Much of PARC's early success in the computer field was under the leadership of its Computer Science Laboratory manager Bob Taylor, who guided the lab as associate manager from 1970 to 1977, and as manager from 1977 to 1983.
Work at PARC since the early 1980s includes advances in ubiquitous computing, aspect-oriented programming, and IPv6.
After three decades as a division of Xerox, PARC was transformed in 2002[7] into an independent, wholly owned subsidiary company dedicated to developing and maturing advances in science and business concepts.
Xerox announced that it would donate the lab and its related assets to SRI International in April 2023. As part of the deal, Xerox would keep most of the patent rights inside PARC, and benefit from a preferred research agreement with SRI/PARC.[8]
PARC's developments in information technology served for a long time as standards for much of the computing industry. Many advances were not equalled or surpassed for two decades.[citation needed] Xerox PARC has been the inventor and incubator of many elements of modern computing:
Most of these developments were included in the Alto, which added the mouse.[12] This unified into a single model most aspects of now-standard personal computer use. The integration of Ethernet[6] prompted the development of the PARC Universal Packet architecture, much like the modern Internet.
The PARCTab is an experimental mobile computer as an early experiment in Ubiquitous Computing or UbiComp.[13] Its appearance resembles a PDA. Its functionality depends on the user's location, by receiving location-specific information via infrared sensors from gateway nodes installed in a particular location.[14]
It has a touch screen, stylus, and handwriting recognition. Xerox designed the similar and larger PARCPad. Both devices were developed around the same time as the Apple Newton.[15]

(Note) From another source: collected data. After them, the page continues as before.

First-principles data

YGeO3 (space group No. 92) (nonmagnetic calculation) was studied in r²SCAN, where its E_form equals -2.8 eV per atom.
NbMn5Ru4 (space group No. 65) was studied in r²SCAN, where its volume equals 14 A^3/atom.
In (space group Cmce) (no spin) was studied in r²SCAN, where its volume equals 29 A^3/atom. Experiment gives In (I4/mmm) a volume of 25.49 Å³/atom (diffraction).
Within derived from AFQMC on cohesion (with the RPA's size correction), AuGeP (space group No. 9) is found to have an electron correlation contribution to the cohesive energy of 2.32 eV per atom.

Simulation summary

r²SCAN predicts that PtRhMg2 in P4/mmm, No. 123 has a plasma frequency of 5.91 eV, a rms Fermi velocity of 7.96 ×10⁵ m/s, a resistivity times mean free path of 12.5 ×10⁻¹⁶ Ω m², a lowest plasma frequency of 5.40 eV, a highest plasma frequency of 6.15 eV and a resistivity times mean free path along best axis of 11.2 ×10⁻¹⁶ Ω m².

formula; space group; theory; result
Ba3Al2HfO8; P-3m1; r2SCAN; "nearest neighbours (Al–O) 1.70 Å; nearest neighbours (Hf–O) 2.09 Å; nearest neighbours (Ba–O) 2.41 Å"
Cr3SeI7; P3m1; r2SCAN+U+rVV10; "nearest neighbours (Cr–Se) 2.52 Å; nearest neighbours (Cr–I) 2.73 Å"
BaAsN; C2/m; r2SCAN+rVV10; "nearest neighbours (N–N) 1.16 Å; nearest neighbours (As–As) 2.58 Å; nearest neighbours (Ba–N) 2.82 Å"
La3Pd3Ga; C2/m; r2SCAN; "nearest neighbours (Pd–Ga) 2.50 Å; nearest neighbours (Pd–Pd) 2.93 Å; nearest neighbours (La–Pd) 3.03 Å"
TiTa2Nb; F-43m; r2SCAN; "nearest neighbours (Ta–Ta) 2.85 Å; nearest neighbours (Ti–Nb) 2.85 Å; nearest neighbours (Ti–Ta) 2.85 Å"
WRh3; P63/mmc; r2SCAN; nearest neighbours (W–Rh) 2.68 Å
Ca4Pd3; C2/c; r2SCAN; "nearest neighbours (Pd–Pd) 2.86 Å; nearest neighbours (Ca–Pd) 2.88 Å"
LiFe2Br8; P-1; r2SCAN+U+rVV10; "nearest neighbours (Fe–Br) 2.33 Å; nearest neighbours (Li–Br) 2.69 Å"
EuCrO4(OH); P21/c; r2SCAN; "nearest neighbours (O–H) 0.97 Å; nearest neighbours (Cr–O) 1.62 Å; nearest neighbours (Eu–O) 2.30 Å"
Mo8Fe; I4/mmm; r2SCAN; "nearest neighbours (Mo–Mo) 2.69 Å; nearest neighbours (Mo–Fe) 2.70 Å"
BaAg2Ga2; P4/nmm; r2SCAN; "nearest neighbours (Ag–Ga) 2.66 Å; nearest neighbours (Ba–Ga) 3.52 Å"
CaSc2S4; Cmcm; r2SCAN; "nearest neighbours (Sc–S) 2.51 Å; nearest neighbours (Ca–S) 2.75 Å"
La3Rh7Pt2; R-3m; r2SCAN; "nearest neighbours (Rh–Pt) 2.67 Å; nearest neighbours (Rh–Rh) 2.67 Å; nearest neighbours (La–Rh) 3.07 Å; nearest neighbours (La–Pt) 3.09 Å"
Ba2Pd17; R-3m; r2SCAN; "nearest neighbours (Pd–Pd) 2.65 Å; nearest neighbours (Ba–Pd) 3.26 Å"
LaAcCuSe4; P21/m; r2SCAN+rVV10; "nearest neighbours (Cu–Se) 2.38 Å; nearest neighbours (La–Se) 3.00 Å; nearest neighbours (Ac–Se) 3.09 Å"
MnO2 (manganese dioxide); P63mc; r2SCAN+U+rVV10; nearest neighbours (Mn–O) 1.90 Å
Rb2PmYSe4; P2/m; r2SCAN+rVV10; "nearest neighbours (Y–Se) 2.89 Å; nearest neighbours (Pm–Se) 2.94 Å; nearest neighbours (Rb–Se) 3.39 Å"
Fr4NpF10; I4/m; r2SCAN; "nearest neighbours (Np–F) 2.12 Å; nearest neighbours (Fr–F) 2.85 Å"
Cu3I4; P-43m; r2SCAN+rVV10; nearest neighbours (Cu–I) 2.57 Å
Nb2BeGe; P21/m; r2SCAN; "nearest neighbours (Be–Ge) 2.25 Å; nearest neighbours (Nb–Be) 2.54 Å"
Ti2VPt5; Ibam; r2SCAN; "nearest neighbours (V–Pt) 2.61 Å; nearest neighbours (Ti–Pt) 2.65 Å"
CsScGeS4; P21/m; r2SCAN+rVV10; "nearest neighbours (Ge–S) 2.17 Å; nearest neighbours (Sc–S) 2.55 Å; nearest neighbours (Cs–S) 3.28 Å"
Rb2TlNi3F12; R-3m; r2SCAN+U; "nearest neighbours (Ni–F) 1.91 Å; nearest neighbours (Tl–F) 2.18 Å; nearest neighbours (Rb–F) 3.05 Å"
C5H5BClNO2; P21/c; r2SCAN+rVV10; "nearest neighbours (H–O) 0.98 Å; nearest neighbours (C–H) 1.08 Å; nearest neighbours (C–N) 1.32 Å; nearest neighbours (B–O) 1.36 Å; nearest neighbours (C–C) 1.39 Å; nearest neighbours (C–Cl) 1.74 Å"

PARC's distinguished researchers include four Turing Award winners: Butler Lampson (1992), Alan Kay (2003), Charles P. Thacker (2009), and Robert Metcalfe (2022). The Association for Computing Machinery (ACM) Software System Award recognized the Alto system in 1984, Smalltalk in 1987, InterLisp in 1992, and the remote procedure call in 1994. Lampson, Kay, Bob Taylor, and Thacker received the National Academy of Engineering's prestigious Charles Stark Draper Prize in 2004 for their work on the Alto.
Xerox has been heavily criticized, particularly by business historians, for failing to properly commercialize and profitably exploit PARC's innovations.[16] Xerox management failed to see the global potential of many of PARC's inventions, but this was mostly a problem with its computing research, a relatively small part of PARC's operations.[citation needed] A favorite example is the graphical user interface (GUI), initially developed at PARC for the Alto and then sold as the Xerox 8010 Information System workstation (with office software called Star) by the Xerox Systems Development Department. It heavily influenced future system design, but is deemed a failure because PARC only sold about 25,000 units. A small group from PARC led by David Liddle and Charles Irby formed Metaphor Computer Systems. They extended the Star desktop concept into an animated graphic and communicating office-automation model and sold the company to IBM.
Several GUI engineers left to join Apple Computer to work on Lisa and Macintosh. Technologies pioneered by its materials scientists such as liquid-crystal display (LCD), optical disc innovations, and laser printing were actively and successfully introduced by Xerox to the business and consumer markets.[17]
Microsoft co-founder Bill Gates has said that the Xerox graphical interface influenced Microsoft and Apple. Apple Inc co-founder Steve Jobs said that "Xerox could have owned the entire computer industry, could have been the IBM of the nineties, could have been the Microsoft of the nineties."[18][19]